I woke up Saturday morning in a foul mood. My husband, Big G, woke up in a worse one. I snapped at him. He snapped at me. We glared at each other. Considering the children were at a sleepover at Grandma's the night before, we should have been elated. We weren't. I was in a terrible mood and I had no idea why. Even my morning walk through the woods with my friend Red did very little to get me out of my funk. It wasn't until later in the day, in my karate class, when I accidentally kicked through two boards and right into a chagrined classmate's stomach that I realized I needed to reign in my bad mood.
I stomped home and huffed over to my husband who was pouting in the other room as the kids played checker-chess on the floor.
"What's wrong with you?!" I demanded, which I think is, to date, the worst thing you can ever say to anyone as an opening to reconciliation.
"Nothing! What's wrong with you?" he snarled.
"Honestly, I don't know." I was puzzled. Why was I in such a bad mood? "I had a lot of bad dreams last night. I didn't sleep well."
"Me neither," he admitted as the tension broke. "Do you think it was the movie we watched last night? Because I think it was. It's putting us both in a bad mood."

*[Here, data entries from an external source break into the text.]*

{"formula": "IrTa3Zr2", "sg": "No. 194", "xc": "GGA-PBEsol", "bulk modulus B_0 [GPa]": 191}
{"formula": "CaPb2Br6", "case": "Se substituting for Br (next to 3 Pb) in a sheet, 1 in 18", "xc": "HSE", "IP [eV]": 7.28}
{"formula": "TaFeCaO5", "sg": "No. 15", "case": "neutral Fe-on-Ca antisite (FeCa), calculated in a cell of 32 atoms", "xc": "r²SCAN", "energy at which optical absorption first reaches 10 per micrometre [eV]": 3.173, "reflectivity R(λ = 589 nm) [%]": 16.05, "index of refraction n for 589 nm light": 2.337, "imaginary refractive index (589 nm)": 0.023, "index of refraction n for 193 nm light": 1.865, "imaginary refractive index (193 nm)": 1.142}
{"formula": "Al2AuNb", "sg": "No. 123", "case": "neutral Al monovacancy (VAl), calculated in a cell of 32 atoms", "xc": "r2SCAN+SOC", "electronic DOS in a window of about ±0.4 eV centered on the Fermi energy [states/eV per atom]": 0.395}
{"formula": "Cr8V", "sg": "No. 139", "xc": "r²SCAN", "cell volume per atom [Å³ per atom]": 11.5}
{"formula": "(10-10)-oriented AlCu2Ba surface", "sg": "No. 194", "case": "3.7-Å-thick slab", "xc": "HSEsol", "remark": "doubtful", "electronic DOS in a window of about ±0.2 eV centered on the Fermi energy [states/eV per atom]": 0.707}
{"formula": "OsOBr2", "sg": "No. 71", "xc": "LDA", "electronic DOS in a window of about ±0.4 eV centered on the Fermi energy [states/eV per atom]": 0.269}
{"formula": "Mo6W3NbTa2", "sg": "No. 71", "xc": "r²SCAN", "unit-cell parameter a [Å]": 4.508, "cell length b [Å]": 6.370, "cell parameter along the c axis [Å]": 13.51, "mass per unit volume [g cm⁻³]": 13.54, "mean nearest-neighbour distance [Å]": 2.755, "separation of the closest pair of atoms [Å]": 2.752}
{"formula": "ordered PtSe1.4Te0.6", "sg": "No. 1", "xc": "HSE06+D3(BJ)", "electronic DOS in a window of about ±0.4 eV centered on the Fermi energy [states/eV per atom]": 0.211}
{"formula": "(110)-oriented Ag2AuMg3 surface", "sg": "No. 123", "case": "9.3-Å-thick slab", "xc": "PET-OMAD-S (machine-learned potential)", "specific surface energy [J m-2]": 0.89}
{"formula": "(110)-oriented ordered In0.5Ga0.5Sb surface", "sg": "No. 26", "case": "11.6-Å-thick slab", "xc": "HISS", "theoretical energy band gap [eV]": 1.27, "observed": "bulk In0.5Ga0.5Sb (alloy, F-43m): band gap = 0.34 eV"}
{"formula": "Sr6AlInO2", "sg": "Fm-3m", "xc": "GGA-PBEsol", "ΔE_f [eV atom⁻¹]": -1.27}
Simulation summary

Q: What does r2SCAN+rVV10 give for Ag1 Au1 Se2 (C2/m)?
A: The density is 8.63 g/cm³, the energy above competing phases is -7 meV/atom, the cohesive energy is 3.21 eV/atom and the states at Fermi level is 0.14 per eV per atom.

Task: estimate the r2SCAN+D4 result for alpha-GaO(OH) (Pnma).
Answer: density 5.26 g/cm³ and energy above competing phases -17 meV/atom
Experimentally, it has a density of 5.23 g/cm³ (orthorhombic, 298 K).

Q: What does DFT-r2SCAN give for Al2 Co1 Cr2 Si4 (I4/mmm)?
A: The density is 5.05 g/cm³, the energy above competing phases is 50 meV/atom, the cohesive energy is 4.45 eV/atom and the states at Fermi level is 0.09 per eV per atom.

Task: estimate the DFT-r2SCAN result for PbNbS3 (P2).
Answer: density 5.51 g/cm³, energy above competing phases 33 meV/atom, cohesive energy 4.59 eV/atom and states at Fermi level 0.35 per eV per atom

Task: estimate the DFT-r2SCAN result for B4 Re5 V3 (P1) (spin-restricted).
Answer: density 14.12 g/cm³, cohesive energy 6.89 eV/atom and states at Fermi level 0.52 per eV per atom

Task: estimate the DFT-PBE result for GdCrS3 (Pnma).
Answer: density 5.54 g/cm³, energy above competing phases 11 meV/atom and cohesive energy 4.80 eV/atom
When GdCrS3 (monoclinic, P21/c) is measured, the density is 5.29 g/cm³ (X-ray density).

Task: estimate the DFT-r2SCAN result for Li1 Se2 Y1 (R-3m).
Answer: density 4.55 g/cm³ and energy above competing phases -53 meV/atom

Q: What does DFT-PBE give for Fe1 Rh3 (Pm-3m)?
A: The density is 11.10 g/cm³, the energy above competing phases is -23 meV/atom, the cohesive energy is 5.58 eV/atom and the states at Fermi level is 1.12 per eV per atom.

Calculated properties

crystal & system & theory & remark & ¹⁷O C_Q [MHz] & asymmetry η_Q of the quadrupole coupling tensor \\
\hline
melt-quenched amorphous InGaZnO4 (quench rate 3 K/ps) & O atom (bonded to 1 In and 2 Ga; 3.22 Å from the defect) at an O vacancy (charge 0; the missing O was bonded to 2 In and 1 Zn; nearest metals Zn at 1.6 Å, In at 1.9 Å, In at 1.9 Å, Ga at 3.3 Å and Zn at 3.6 Å) & r2SCAN meta-GGA & such values missed their lab check; a learned potential made the glass & 5.35 & 0.46 \\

Task: estimate the r²SCAN result for Mn6Fe7 [I4/mmm].
Answer: mass density 7.12 g cm⁻³, atomization energy per atom 3.98 eV atom⁻¹ and total DOS at the Fermi energy 0.703 per eV per atom

Task: estimate the r²SCAN+rVV10 result for double perovskite BiCl6Cs2Na.
Answer: mass density 3.78 g cm⁻³, E_compound − E_competing phases -10 meV atom⁻¹ and atomization energy per atom 3.25 eV atom⁻¹

Task: estimate the r²SCAN+rVV10 result for wurtzite SZn [P6_3mc].
Answer: mass density 4.18 g cm⁻³, E_compound − E_competing phases -568 meV atom⁻¹ and atomization energy per atom 3.35 eV atom⁻¹
Measurements on it find a density of 4.09 g/cm³ (wurtzite 2H, X-ray density). Measurements on SZn (zinc blende, F-43m) find a cohesive energy of 609 kJ/mol, or 3.16 eV per atom.

Task: estimate the r²SCAN+rVV10 result for PdTi3Se6 [R-3].
Answer: mass density 5.92 g cm⁻³, E_compound − E_competing phases 4 meV atom⁻¹, atomization energy per atom 4.72 eV atom⁻¹ and total DOS at the Fermi energy 0.32 per eV per atom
{"formula": "Mg2HfSnO6", "sg": "R3", "case": "lutetium atom occupying a hafnium lattice site, 1 in 4", "xc": "r2SCAN meta-GGA", "lattice constant a [Å]": 5.263, "lattice constant c [Å]": 14.19, "change in volume per atom [%]": 0.875}
{"formula": "SrHf14Si9", "sg": "C2/m", "case": "middle pair", "xc": "HISS", "remark": "doubtful: it includes the strain energy of another functional's geometry", "interaction energy of the pair (negative for attraction) [eV]": 0.066}
{"formula": "MnFeB3", "sg": "Cmcm", "case": "(001) surface plane, 10.3 Å film", "xc": "r2SCAN meta-GGA", "net magnetic moment [μB per atom]": 0.82}
{"formula": "Zr2Ni2P3", "sg": "P-1", "case": "iron atom occupying a nickel lattice site (site 1 of 2), 1 in 8", "xc": "GGA-PBEsol", "density of states within about 0.4 eV of the Fermi level [states/eV per atom]": 0.486}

PBE+U gives Gd3Co2B6 in P63/m a maximum local spin moment of 6.910 Bohr magnetons.
DFT-LDA gives PdAsSe in No. 71 (at 20 gigapascals) a DOS within ~0.2 eV of EF of 0.459 states/eV per atom.
GGA-PBE gives Mn2Co4SiSb in R-3m a magnetization M of 1.33 μB/atom.
GGA-PBE predicts that WMoSe2Te2 in No. 187 (remark: doubtful: it includes the strain energy of another functional's geometry) has an E_f of -0.39 eV/atom.
GGA-PBE predicts that CdIn2SiO6 in No. 123 has a mean atomic volume of 12.2 Å³/atom.
LDA (VWN) gives zirconium titanium molybdenum nitride (ZrTi2Mo2N5) in No. 12 (-3% equibiaxial strain in (001)) a DOS within ~0.2 eV of EF of 0.440 states/eV per atom.
SevenNet-0 (machine-learned potential) predicts that strontium titanium hafnium oxide (SrTi2HfO6) in No. 155 has a frequency of the lowest Γ-point optical mode (negative values denote imaginary frequencies) of -193.4 cm^-1.
PW91 gives lead tin titanium oxide (Pb2SnTi3O9) in No. 123 (remark: doubtful: it includes the strain energy of another functional's geometry) an E_f of -2.34 eV/atom.
GGA-PBE predicts that intermetallic MnAu in No. 166 (remark: not the ground state) has a magnetization M of 2.00 μB/atom.
DFT-LDA gives Sc3YIn2B3N9 in No. 157 (remark: doubtful: it includes the strain energy of another functional's geometry) an E_f of -1.04 eV/atom.
PET-OMat-S (machine-learned potential) gives calcium titanium nickel oxide (Ca2TiNiO6) in No. 123 a G_Hill of 86.36 GPa, a polycrystalline Young's modulus (Hill) of 214.3 GPa, a second-order elastic constant C11 of 254.1 GPa, a second-order elastic constant C12 of 91.46 GPa, a second-order elastic constant C13 of 72.35 GPa and a second-order elastic constant C33 of 261.1 GPa.
r²SCAN predicts that RuCoNi2 in Cc (+2.4% uniaxial strain along [100]) has a calculated energy gap of 0.00 eV.
GGA-PBE gives titanium iridium silicide (TiIrSi2) in No. 47 a DOS within ~0.2 eV of EF of 0.532 states/eV per atom and a Fermi-surface average of vF of 4.380 10⁵ m/s.
GGA-PBEsol gives carbon dioxide in No. 46 (+1% equibiaxial strain in (010)) a calculated Eg (direct) of 6.942 eV.
GGA-PBEsol gives intermetallic Fe2Co3Ni3 in No. 115 an E_f of -0.04 eV/atom.
r²SCAN predicts that intermetallic MoPt in No. 164 (in the unit cell of MoRu) has an average nearest-neighbour interatomic distance of 2.696 angstrom and a mean distance d_avg of the 12 nearest atoms from the Pt site of 2.744 angstrom.
Experiment gives In (I4/mmm) a volume of 25.49 Å³/atom (diffraction). revPBE gives indium metal in No. 166 a mean atomic volume of 28.7 Å³/atom.
rev-vdW-DF2 predicts that SnReS2Se2 in No. 156 has a DOS within ~0.2 eV of EF of 0.504 states/eV per atom.
GGA-PBEsol gives iron diantimonide in No. 58 (-2.25% equibiaxial strain in (010)) a strain-induced change in total energy of 18.01 meV per atom and an average in-plane normal stress (+ tensile, − compressive) of -6.973 GPa.
Experiment gives BiFeO3 (rhombohedrally distorted perovskite, R3c) an ordered moment of 4.11 μB (single crystal, for Fe). GGA-PBEsol predicts that bismuth iron oxide in No. 160 has a DOS within ~0.2 eV of EF of 0.549 states/eV per atom, a spin polarization around the Fermi energy of -58.57 % and a maximum local spin moment of 2.841 Bohr magnetons.
HSE06@PBE predicts that LaAgOS in P3m1 (+1.6% biaxial strain in the (0001) plane) has a calculated Eg (direct) of 1.406 eV.
GGA-PBE gives RhNiAl2 in P4/mmm (at 4.5 GPa) a mean atomic volume of 12.5 Å³/atom.
GGA-PBE predicts that titanium iridium oxide (TiIrO4) in No. 14 (under uniaxial strain of -0.5% in the [001] direction) has a mean atomic volume of 10.8 Å³/atom.
PBE+D4+U gives copper thallium oxide (CuTlO2) in No. 123 (under a pressure of 12 GPa, starting symmetry P4/mmm) (remark: doubtful) a DOS within ~0.2 eV of EF of 0.301 states/eV per atom.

MS0 gives Bi1 Na1 O6 Sr1 Zr1 (F-43m, #216) a volume of 14.2 Å3/atom. LDA gives Ag1 Cu1 Y1 Zn1 (F-43m, #216) a volume of 16.9 Å3/atom.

{"compound": "Sr3Zr2RuO9", "space_group": "P4/mmm", "method": "GGA-PBEsol", "magnetic moment [μB per atom]": 0.12}
{"compound": "iron(III) niobate (FeNbO4)", "space_group": "Cmmm", "method": "GGA-PBEsol", "remark": "not the ground state", "magnetic moment [μB per atom]": 0.81}
{"compound": "sodium chromium vanadium oxide (NaCrVO4)", "space_group": "Pnma", "method": "r²SCAN", "magnetic moment [μB per atom]": 0.57}
{"compound": "intermetallic Fe2RuPd2Ni3", "space_group": "Pmm2", "system": "(010) plane strained biaxially by +1.5%, remaining dimensions unchanged", "method": "PW91", "magnetic moment [μB per atom]": 1.24}
{"compound": "MnPtNi6", "space_group": "Fm-3m", "system": "+2.4% biaxial strain in the (111) plane, other dimensions held", "method": "GGA-PBEsol", "magnetic moment [μB per atom]": 0.98}
{"compound": "tin copper hafnium oxide (SnCu3Hf4O12)", "space_group": "Im-3", "method": "GGA-PBEsol", "magnetic moment [μB per atom]": 0.15}
{"compound": "intermetallic FePd2PtNi4", "space_group": "P4mm", "system": "under uniaxial strain of +1.5% in the [001] direction", "method": "r²SCAN", "magnetic moment [μB per atom]": 0.89}
{"compound": "yttrium vanadium oxide (YVO3)", "space_group": "Pm-3m", "method": "GGA-PBE", "remark": "not the ground state", "magnetic moment [μB per atom]": 0.22}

When a (0001)-oriented rhombohedral ZrTi2Ni9 surface [R-3m, #166] (6.2 Å film) is calculated with DFT-HSE06, the calculated VBM–CBM gap is 0.00 eV.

First-principles data

Calculations on the (112̄0) face of CdZn₂S₃ (cadmium zinc sulfide) [R3m] (5.8 Å slab) with vdW-DF2 yield an ionization energy of 6.4 eV.
With hybrid DFT (HSE06), we obtain for Ba substituting for La (next to 10 Mg and 3 Pd) in Mg₄La₂PtPd intermetallic [Amm2] (substitution level 1/6) an energy of substitution of 0.7 eV.
With SOGGA, we obtain for a neutral V vacancy (site 4 of 7) in V15Co [Cmmm] (32-atom cell) a density of states N(E) averaged over approximately E_F ± 0.4 eV of 1.444 states/eV per atom.
Calculations on a (112̄0) surface slab of MgIr₂Zn₆ intermetallic (approximately 7 Å in thickness, {10-10}-oriented in the parent hexagonal frame, silver in place of the outermost zinc) with DFT (r2SCAN) yield a density of states N(E) averaged over approximately E_F ± 0.2 eV of 0.378 states/eV per atom.
Calculations on the (101̄1) face of KSnF₃ (potassium tin fluoride) [R3̄] (5.3 Å slab) with DFT (r2SCAN) yield an ionization energy of 5.4 eV.
With PET-MAD-S 1.6 (machine-learned potential), we obtain for the (112̄0) face of IrRhZn₄Si₂ (iridium rhodium zinc silicide) [P6̄m2] (6.0 Å slab) (remark: doubtful: the cell's symmetry or starting geometry may have kept it from a lower structure) a surface formation energy of 1.5 J m-2.
Calculations on Ta substituting for Sn in stannite Cu₂HgSnSe₄ [I4̄2m] (substitution level 1/4) with rMS-RPBEl (remark: doubtful) yield a net spin magnetic moment per cell of 0.479 μB and a maximum spin magnetic moment on a single atom of 0.219 μB.
Calculations on the (010) surface of Ag2SnSe2Te [Cmc21] (3.8 Å film) with r²SCAN+SOC (remark: doubtful: it includes the strain energy of another functional's geometry) yield a surface formation energy of 0.2 J m-2.
With GFN1-xTB (tight binding), we obtain for a neutral Ge vacancy (site 1 of 7) in SnGe13 [Imm2] (28-atom cell) a density of states N(E) averaged over approximately E_F ± 0.4 eV of 0.259 states/eV per atom.
Calculations on Mg₆RhIn₂ intermetallic [P31m] with HSE12 (remark: doubtful) yield a density of states N(E) averaged over approximately E_F ± 0.4 eV of 0.301 states/eV per atom.
Calculations on neutral Se on the Ni site (6-fold site) in PdNi₅Se₈ (palladium nickel selenide) [I4̄m2] (28-site supercell) with DFT (r2SCAN) yield an average outward displacement of the defect's nearest neighbors of 0.196 Å and a maximum host-atom displacement of 0.211 Å.
With HISS, we obtain for a (101̄0) surface slab of Zr₆PdSe₂ (zirconium palladium selenide) (thickness t ≈ 13 Å (ordered-cell indices), Ti substitution at the outermost Zr sites) (remark: doubtful: this k-mesh is coarse for a metal) an electron work function of 3.2 eV.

bismuth tungstate (Aea2, No. 41) was studied in r²SCAN, where its calculated band gap Eg equals 2.5 eV.

Within HSE06, 9R perovskite barium metasilicate is found to have a calculated band gap Eg of 5.3 eV.

PdTeBr8 (C2/m, No. 12) was studied in HSE06, where its calculated band gap Eg equals 1.4 eV.

lithium orthoplumbate (Cmcm, No. 63) was studied in HSE06, where its calculated band gap Eg equals 3.0 eV.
DFT results

crystal & symmetry & functional & calculated E$_{gap}$ [eV] \\
\hline
BaSrSn$_2$Se$_6$ & Imm2, #44 & HSEsol & 0.22 \\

Computed values

According to HSE06 with spin-orbit coupling, tetragonal Tl$_{2}$CdSiSe$_{4}$ (space group I$\bar{4}$2m, No. 121) has a HSE06 direct–fundamental gap difference including SOC of 0.00 eV and an E$_{g}$(HSE06) − E$_{g}$(HSE06+SOC) of 0.22 eV.

At the HSE06 with spin-orbit coupling level, Tl2GeI4 (space group P21212) shows a HSE06 direct–fundamental gap difference including SOC of 0.04 eV and an E$_{g}$(HSE06) − E$_{g}$(HSE06+SOC) of 0.18 eV.

According to HSE06 with spin-orbit coupling, BeAs2 (space group I4122) has a HSE06 direct–fundamental gap difference including SOC of 0.03 eV and an E$_{g}$(HSE06) − E$_{g}$(HSE06+SOC) of 0.01 eV.

At the HSE06 with spin-orbit coupling level, orthorhombic indium oxyiodide (space group Pca2$_{1}$, No. 29) shows a HSE06 direct–fundamental gap difference including SOC of 0.00 eV and an E$_{g}$(HSE06) − E$_{g}$(HSE06+SOC) of 0.21 eV.

According to HSE06 with spin-orbit coupling, cubic Tl$_{3}$VSe$_{4}$ (space group I$\bar{4}$3m, No. 217) has a HSE06 direct–fundamental gap difference including SOC of 0.00 eV and an E$_{g}$(HSE06) − E$_{g}$(HSE06+SOC) of 0.08 eV.

According to HSE06 with spin-orbit coupling, PbSn3Se2S2 (space group Pm) has a HSE06 direct–fundamental gap difference including SOC of 0.17 eV and an E$_{g}$(HSE06) − E$_{g}$(HSE06+SOC) of 0.19 eV.

At the HSE06 with spin-orbit coupling level, alpha-NaFeO2-type SrHfN$_{2}$ shows a HSE06 direct–fundamental gap difference including SOC of 0.64 eV and an E$_{g}$(HSE06) − E$_{g}$(HSE06+SOC) of 0.06 eV.

According to HSE06 with spin-orbit coupling, alpha-molybdenum ditelluride has a HSE06 direct–fundamental gap difference including SOC of 0.24 eV and an E$_{g}$(HSE06) − E$_{g}$(HSE06+SOC) of 0.07 eV.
Simulation summary

1. C₁₆H₁₂NiO₁₂ (space group #2): r2SCAN+rVV10 electrons per atom (filled shells, O 2p) 4.7, band centre from the valence band top (filled shells, O 2p) -4.47 eV
2. ScTa₂S₄ (space group #44): DFT-r2SCAN mean Bader charge (Sc) 1.56 e, mean Bader charge (Ta) 1.58 e, mean Bader charge (S) -1.18 e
Simulation summary

Crystal, Space group, Method, K0 [GPa], measured
ScF3, Pm-3m, revPBE, 83, "bulk modulus = 61 GPa (290 K, neutron powder diffraction)"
Simulation summary

## intermetallic ScZr2Rh [Immm]
r2SCAN results
reflectance (450 nm): 50 %
reflectance (550 nm): 58 %
reflectance (633 nm): 58 %
reflectance (650 nm): 58 %

## CuSe2Cl [P21/c]
r2SCAN+rVV10 results
bulk modulus: 23 GPa

## CeNiBeSi2 [I-4m2]
r2SCAN results
formation energy: -0.67 eV/atom

## rubidium lead neptunium bromide (Rb2PbNpBr8) [P2/m]
r2SCAN+U results
magnetisation: 0.070 T

## lanthanum manganese oxide (La3MnO6) [Cmc21]
r2SCAN+U results
net magnetic moment: 0.40 μB/atom

## Rb2Cu3RhF12 [R-3m]
r2SCAN results
net magnetic moment: 0.10 μB/atom

## intermetallic Co2NiPt [Pmma]
r2SCAN results
volume: 12.0 Å³/atom

## BaCa4Zn2 [Cmmm]
r2SCAN results
interband ε2 (0.5 eV): 66
interband ε2 (0.75 eV): 45
interband ε2 (1 eV): 32
interband ε2 (1.25 eV): 24
interband ε2 (1.5 eV): 14
interband ε2 (2 eV): 6.4

## beta-LiPb [Pm-3m]
r2SCAN results
states at Fermi level with spin-orbit coupling: 0.33 per eV per atom

## potassium uranium sulfide (KUS2) [R-3m]
r2SCAN+rVV10 results
volume: 26.5 Å³/atom

## intermetallic Y3Pd2Al4 [C2/m]
r2SCAN results
electrons per atom (filled shells, Y 4d): 2.0
band centre from the Fermi level (filled shells, Y 4d): -2.21 eV
electrons per atom (filled shells, Pd 4d): 9.3
band centre from the Fermi level (filled shells, Pd 4d): -3.34 eV
electrons per atom (filled shells, Al 3p): 2.3
band centre from the Fermi level (filled shells, Al 3p): -2.31 eV

## La2Pd2GeSb [P-6m2]
r2SCAN results
width of hyperbolic range: 0.07 eV
mean interband ε2 from 800 to 2500 nm: 24

## intermetallic Pd2In2Bi [P4/mbm]
r2SCAN results
bulk modulus: 101 GPa

## potassium bismuth copper chloride (KBiCuCl6) [C2]
r2SCAN+rVV10 results
mean electron effective mass: 6.90 m_e

## C8H20Br2CoO6 [P-1]
r2SCAN+rVV10 results
quadrupole coupling size (Br): 95.4 MHz
highest NQR line (Br): 50.0 MHz

## lanthanum cobalt rhodium boride (LaCoRh2B) [P4/mmm]
r2SCAN results
electrons per atom (filled shells, Rh 4d): 8.2
band centre from the Fermi level (filled shells, Rh 4d): -2.82 eV
electrons per atom (filled shells, B 2p): 2.5
band centre from the Fermi level (filled shells, B 2p): -4.28 eV

## C6H3CsN2O6 [P-1]
r2SCAN+SOC results
valence spin splitting: 0.00 meV
valence spin splitting coefficient α: 0.00 eV Å
conduction spin splitting: 0.00 meV
conduction spin splitting coefficient α: 0.00 eV Å

## intermetallic NbPdPt2 [Pmmn]
r2SCAN results
resistivity times mean free path along worst axis: 28.0 ×10⁻¹⁶ Ω m²

## K3GdI6 [C2]
r2SCAN+rVV10 results
volume: 46.4 Å³/atom

## intermetallic V2RhGa [I4/mmm]
r2SCAN results
absorption of a small sphere in water (400 to 700 nm): 10 μm²/μm³
absorption of a small sphere in water (700 to 1350 nm): 3.1 μm²/μm³

## barium tin nitride (Ba6Sn2N) [P21/c]
r2SCAN results
bulk over shear modulus: 1.29
longitudinal sound speed: 2.78 km/s
transverse sound speed: 1.72 km/s
mean sound speed: 1.89 km/s
Debye temperature: 165 K
minimum lattice thermal conductivity: 0.30 W/(m K)

## TbMn4Al8 [I4/mmm]
r2SCAN results
formation energy: -0.37 eV/atom

## bismuth iron tin oxide (Bi2FeSnO6) [P21/c]
r2SCAN+U results
mean Bader basin volume (Bi): 17.0 Å³
mean Bader basin volume (Fe): 9.7 Å³
mean Bader basin volume (Sn): 9.8 Å³
mean Bader basin volume (O): 12.8 Å³

## ordered CaTe0.5Se0.5 [R-3m]
r2SCAN+rVV10 results
field gradient Vzz (Ca): 0.056 ×10²¹ V/m²
field gradient's asymmetry (Ca): 0.00
quadrupole coupling size (Ca): 0.056 MHz
highest NQR line (Ca): 0.012 MHz
field gradient Vzz (Te): 4.47 ×10²¹ V/m²
field gradient's asymmetry (Te): 0.00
First-principles data

ZrTi2Co6P6 [#69] by optPBE-vdW (remark: doubtful: it includes the strain energy of another functional's geometry) -> ΔE_mix vs. I4/mmm ZrCo2P2 and I4/mmm TiCo2P2 3.670 meV/atom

First-principles data

Compound & Space group & Case & Theory & Result \\
\hline
B₂AlP₂Sb & P3m1, trigonal & - & PET-OMAD-S (machine-learned potential) & G_Hill 61.65 GPa; VRH-averaged elastic modulus E 154.7 GPa; elastic modulus C11 184.5 GPa; elastic modulus C12 62.26 GPa; elastic modulus C13 55.49 GPa; elastic modulus C33 235.9 GPa \\
Sn₃Se₂Te & P-3m1, trigonal & - & DFT (LDA) & G_Hill 31.36 GPa; VRH-averaged elastic modulus E 79.45 GPa; elastic modulus C11 97.53 GPa; elastic modulus C12 28.75 GPa; elastic modulus C13 44.99 GPa; elastic modulus C33 78.31 GPa \\
InScAl₂N₄ (indium scandium aluminum nitride) & I-4, tetragonal & - & DFT-PBEsol & G_Hill 70.73 GPa; VRH-averaged elastic modulus E 186.2 GPa; elastic modulus C11 232.1 GPa; elastic modulus C12 140.2 GPa; elastic modulus C13 143.8 GPa \\
ZrHfN2 & R-3m & on the lattice of ZrTiN2 & PET-OMAD-S (machine-learned potential) & G_Hill 188.9 GPa; VRH-averaged elastic modulus E 486.6 GPa; elastic modulus C11 621.4 GPa; elastic modulus C12 224.1 GPa; elastic modulus C13 307.6 GPa; elastic modulus C33 527.9 GPa \\
zincblende SiGe & F-43m, cubic & - & PET-OMAD-S (machine-learned potential) & G_Hill 46.31 GPa; VRH-averaged elastic modulus E 115.7 GPa; elastic modulus C11 121.0 GPa; elastic modulus C12 54.57 GPa; elastic modulus C44 57.87 GPa; maximum phonon frequency at Γ (simulation cell) 402.9 cm-1 \\
Cu-Au-Sn compound CuAuSn & I4/mmm, tetragonal & - & PET-OMAD-S (machine-learned potential) & G_Hill 29.95 GPa; VRH-averaged elastic modulus E 81.86 GPa; elastic modulus C11 132.3 GPa; elastic modulus C12 79.93 GPa; elastic modulus C13 85.27 GPa; elastic modulus C33 162.0 GPa \\
NbTa₂VC₄ (niobium tantalum vanadium carbide) & P4/mmm, tetragonal & - & MACE-MPA-0 (machine-learned potential) & G_Hill 203.1 GPa; VRH-averaged elastic modulus E 508.9 GPa; elastic modulus C11 715.4 GPa; elastic modulus C12 160.9 GPa; elastic modulus C13 157.4 GPa; elastic modulus C33 706.2 GPa \\
CsNa₃Cl₄ (cesium sodium chloride) & Pm-3m, cubic & - & DFT-PBEsol & G_Hill 9.79 GPa; VRH-averaged elastic modulus E 25.23 GPa; maximum phonon frequency at Γ (simulation cell) 229.6 cm-1; ν (Hill average) 0.288; polycrystalline longitudinal sound velocity 3.680 km/s; transverse elastic wave velocity in the polycrystal 2.007 km/s \\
formula, symmetry, functional, alloy formation enthalpy from the R-3m parent compounds LiCoO2 and NaCoO2 [meV/atom]
Na2LiCo3O6, C2/m, DFT-PBE, 18.53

We ran r²SCAN on Ag₇Zn (Fm3̄m) and found that its E_f is 0.00 eV atom⁻¹.
We ran r2SCAN+rVV10 on C₁₂H₁₀N₂PtS₂ (C2/c) and found that its DOS effective mass md* of the conduction band is 5.6 m₀, its NC (300 K) is 3.3e+20 cm⁻³, its E_CB2 − E_CB1 is 0.00 eV, its mh* is 4.6 m₀, its density-of-states mass md* for holes is 4.5 m₀ and its NV (300 K) is 2.4e+20 cm⁻³.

I stopped and thought about that. Generally I don't see violent movies. Anything with graphic violence, torture scenes, and gory horror films I avoid like the plague. Some people can watch it and let it roll off them, but that kind of stuff tends to stay with me, the grotesque or disturbing images running on a loop in my head, hence the bad dreams. I'm either extremely sensitive or I'm just a big wus.
"I've been thinking about it," Big G continued. "The part where the guys feet were cut off--"
"STOP!" I held up both of my hands. "I don't want to revisit it!"
"And then it got me to thinking about all the other terrible things in the world." my husband continued. "And it put me in a bad mood."
Could it be? Could seeing an extremely violent movie color our mood for the next 24 hours? And if this was the case, what impact could seeing violent movies/ video games have on our children's less developed psyches?
It reminded me of something that happened about a month ago when our 6 year old, Big A stopped sleeping for a few days. He finally broke down and admitted to us that he saw a friend on the bus playing a handheld video game called "Five Nights At Freddy's" He was crying and begging us to please "take the scary pictures out of his head." Which we couldn't do. Big A saw something he was clearly not ready to understand and now he couldn't un-see it. We reassured him as best we could that video games aren't real but it broke my heart how his mind was affected by seeing something so disturbing. It took a lot of time and reassurance before Big A believed that the scary characters from the Freddy's video game weren't actually real and were not going to attack him the dead of night.
( I looked up "Five Nights At Freddy's" by the way. It's TERRIFYING! Bloody animatronic animals jumping out at you...creepy. This macabre "horror" type videogame is for ages 13 and up but I was freaked out by it. I was deeply saddened that Big A was exposed to something so frightening on the school bus that had impacted him so negatively.)
However, some kids and some adults can see bad stuff, cringe and let it go. Our family has a rich history of internalizing.
When my hub and I realized that our moods were in fact being impacted by the disturbing and depressing subject matter of the movie the night before, we snapped out of it and had a lovely evening with the kids, one involving going out for milkshakes and, ironically, the board game Sorry! But it made me ever more aware of the effect that movies and other media can have on ourselves and especially our children.
So we won't be lining up to see the next Quentin Tarantino movie any time soon. Or letting our 6 year old play "5 Nights At Freddy's"...no matter how cool his classmates say it is. Obviously, he can't handle it. And considering how much we enjoy sleep and good times in this house, neither can we.